For seven years, Will listened to the land and developed a deep affinity for biodynamic practices. Meanwhile, he studied viticulture long-distance at the University of California at Davis, educated his palate and began planting experimental blocks of chardonnay and other varieties. He released the first vintage of his expressive chardonnay in 2010, followed by a leaner, more complex bottling in 2011 and an elegant, fleshier wine 2012. All in all, it is an auspicious debut for an adventurous spirit from Portsmouth, New Hampshire.

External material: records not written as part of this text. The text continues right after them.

NaZrSe2 (space group R-3m), (10-17) surface
functional: r2SCAN meta-GGA
surface energy per unit area: 0.42 J/m^2

YScTe2SeS (space group P1), (011) surface
functional: r2SCAN meta-GGA
surface energy per unit area: 0.17 J/m^2

MgHf3B8 (space group P6/mmm, No. 191), (30-31)-oriented surface
functional: r2SCAN meta-GGA
surface energy per unit area: 3.07 J/m^2

GdFeCoNi3 (space group Amm2, No. 38), (013)-oriented surface
functional: r2SCAN meta-GGA
surface energy per unit area: 1.97 J/m^2

CaInSn2 (space group P4/mmm), (111) surface
functional: r2SCAN meta-GGA
surface energy per unit area: 0.48 J/m^2

Nb9Bi (space group P4/nmm, No. 129), (001)-oriented surface
functional: r2SCAN meta-GGA
surface energy per unit area: 0.14 J/m^2

CdInGaSnP4 (space group P222), (110) surface
functional: r2SCAN+rVV10
surface energy per unit area: 0.85 J/m^2

YZnGa (space group P6_3mc, No. 186), (0001)-oriented surface
functional: r2SCAN meta-GGA
surface energy per unit area: 1.43 J/m^2

GeTe4 (space group I-42d, No. 122), (312)-oriented surface
functional: r2SCAN+rVV10
remark: may be polar
surface energy per unit area: 0.33 J/m^2

Ga7BN8 (space group Cm, No. 8), (010)-oriented surface
functional: r2SCAN meta-GGA
surface energy per unit area: 2.28 J/m^2

CaZnO2 (space group P3m1), (11-20) surface
functional: r2SCAN meta-GGA
surface energy per unit area: 0.77 J/m^2

CrAlSi (space group I4mm, No. 107), (103)-oriented surface
functional: r2SCAN meta-GGA
surface energy per unit area: 1.79 J/m^2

DFT results

crystal & case & functional & remark & vertical level above valence band of amorphous Si3N4 (charge +1 to 0) [eV] & relaxation energy after the vertical transition (charge +1 to 0) [eV] & vertical level above valence band of amorphous Si3N4 (charge 0 to +1) [eV] & relaxation energy after the vertical transition (charge 0 to +1) [eV] & mass-weighted displacement ΔQ between the charge states (+1/0) [amu^½ Å] \\
\hline
an N vacancy near the interface of SiO2 on Si3N4 & 6.2 Å into the amorphous Si3N4 from interface 2, at a site bonded to 3 Si & DFT-HSE06 & one site in one model; a nearby site is lower; a lower state of another sort isn't counted; this method missed its lab check; includes rebonding & 3.36 & 1.59 & 0.28 & 1.48 & 10.5 \\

First-principles data

rhombohedral Tl3SbS3 in R3m, no. 160 / an optimally tuned hybrid with spin-orbit coupling / calculated band gap 1.6 eV [expt.: band gap 1.78 eV (optical spectroscopy)]
rhombohedral Sr2La2CoW2O12 in R-3m, no. 166 / r2SCAN+U / calculated band gap 2.3 eV
Y3Pt2AgIn3 in P-62m / r2SCAN meta-GGA / calculated band gap 0.0 eV
orthorhombic cesium chromium tribromide (CsCrBr3) in Cmcm, no. 63 / HSE06 hybrid DFT / calculated band gap 2.3 eV
Ba2CuAuO2 in R-3m / HSE06 hybrid DFT / calculated band gap 2.5 eV
cubic Cs2HgGeF6 in Fm-3m, no. 225 / r2SCAN meta-GGA / calculated band gap 4.6 eV
CaCdB2O5 in P21/c / r2SCANh / calculated band gap 4.7 eV
rhombohedral Sr3Ho4O9 in R3, no. 146 / r2SCAN meta-GGA (remark: 4f levels left out) / calculated band gap 4.2 eV
orthorhombic ZrTaN3 in Pnma, no. 62 / DD-r2SCANH with spin-orbit coupling / calculated band gap 1.9 eV
orthorhombic Ge2Te3 in Fdd2, no. 43 / HSE06 hybrid DFT / calculated band gap 1.7 eV
tetragonal calcium titanium oxide / r2SCANh / calculated band gap 3.6 eV [expt.: CaTiO3 (orthorhombic, Pnma): band gap 3.6 eV]
orthorhombic HfSnSe2S in Pmn2_1, no. 31 / HSE06+D3 / calculated band gap 1.1 eV
tetragonal Sr2As in I4/mmm, no. 139 / r2SCAN meta-GGA / calculated band gap 0.0 eV
BiNi3O6 in Cmcm / HSE06 hybrid DFT / calculated band gap 1.0 eV
tetragonal Ba2LaInO5 in P-42m, no. 111 / HSE06 hybrid DFT / calculated band gap 2.9 eV
tetragonal Zn2SnGeN4 in P-42m, no. 111 / r2SCAN meta-GGA / calculated band gap 0.9 eV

Computed values

## Ni2ZrTiO6 (space group R3)
optB88-vdW results
remark: doubtful: it includes the strain energy of another functional's geometry
ΔH_mix relative to NiTiO₃ (R3̄) and NiZrO₃ (R3̄): -1.214 meV per atom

Chablis: Chardonnay for Champagne Lovers
If you gravitate toward Champagne and Sancerre and prefer your chardonnay without overt flavors of oak, vanilla or butter, try Chablis. The eponymous wine of the most northerly appellation in Burgundy, Chablis is pure unadulterated chardonnay cultivated in Kimmeridgian limestone, a type of ancient (Kimmeridgian period) soil containing fossilized seashells. Combining the juiciness of the chardonnay grape with the fresh dry mineral qualities of wines from Sancerre or a Champagne Blanc de Blancs, the wines are delicious without being showy.
There are four levels of Chablis: Petit Chablis, Chablis, Premier Cru and Grand Cru. The wines grow weightier and more complex as they scale the hierarchy. A good quality Petit Chablis, such as Domaine Seguinot-Bordet, tends to be refreshing with citrus and mineral flavors. Wines at the Chablis and Premier Cru level, such as Domaine Romain Collet Les Pargues, have more weight, body and structure, yet retain all the liveliness and gripping mineral flavors of their siblings. In recent years, young producers like Thomas Pico of Domaine Pattes Loup have brought organic and biodynamic practices to the region resulting in Chablis’ of remarkable clarity of flavor. Meanwhile, Grand Cru Chablis, such as the Domaine Christian Moreau Père et Fils Chablis Grand Cru Valmur are among the world’s most age-worthy white wines. Not only do they develop attractive almond and caramel flavors after a few years in the bottle, once opened, the wines evolve in the glass in a way normally associated with Burgundy’s best pinot noirs, growing richer and more nuanced with each passing hour.
Because of its high acidity and restrained fruit character, Chablis is an extremely versatile food wine. It makes for a delightful aperitif served with fresh goat cheese or a nutty hard cheese such as Emmental. It holds up well in the face of salad dressing and asparagus, and will enhance any meal that features oysters, seafood, poultry or pork.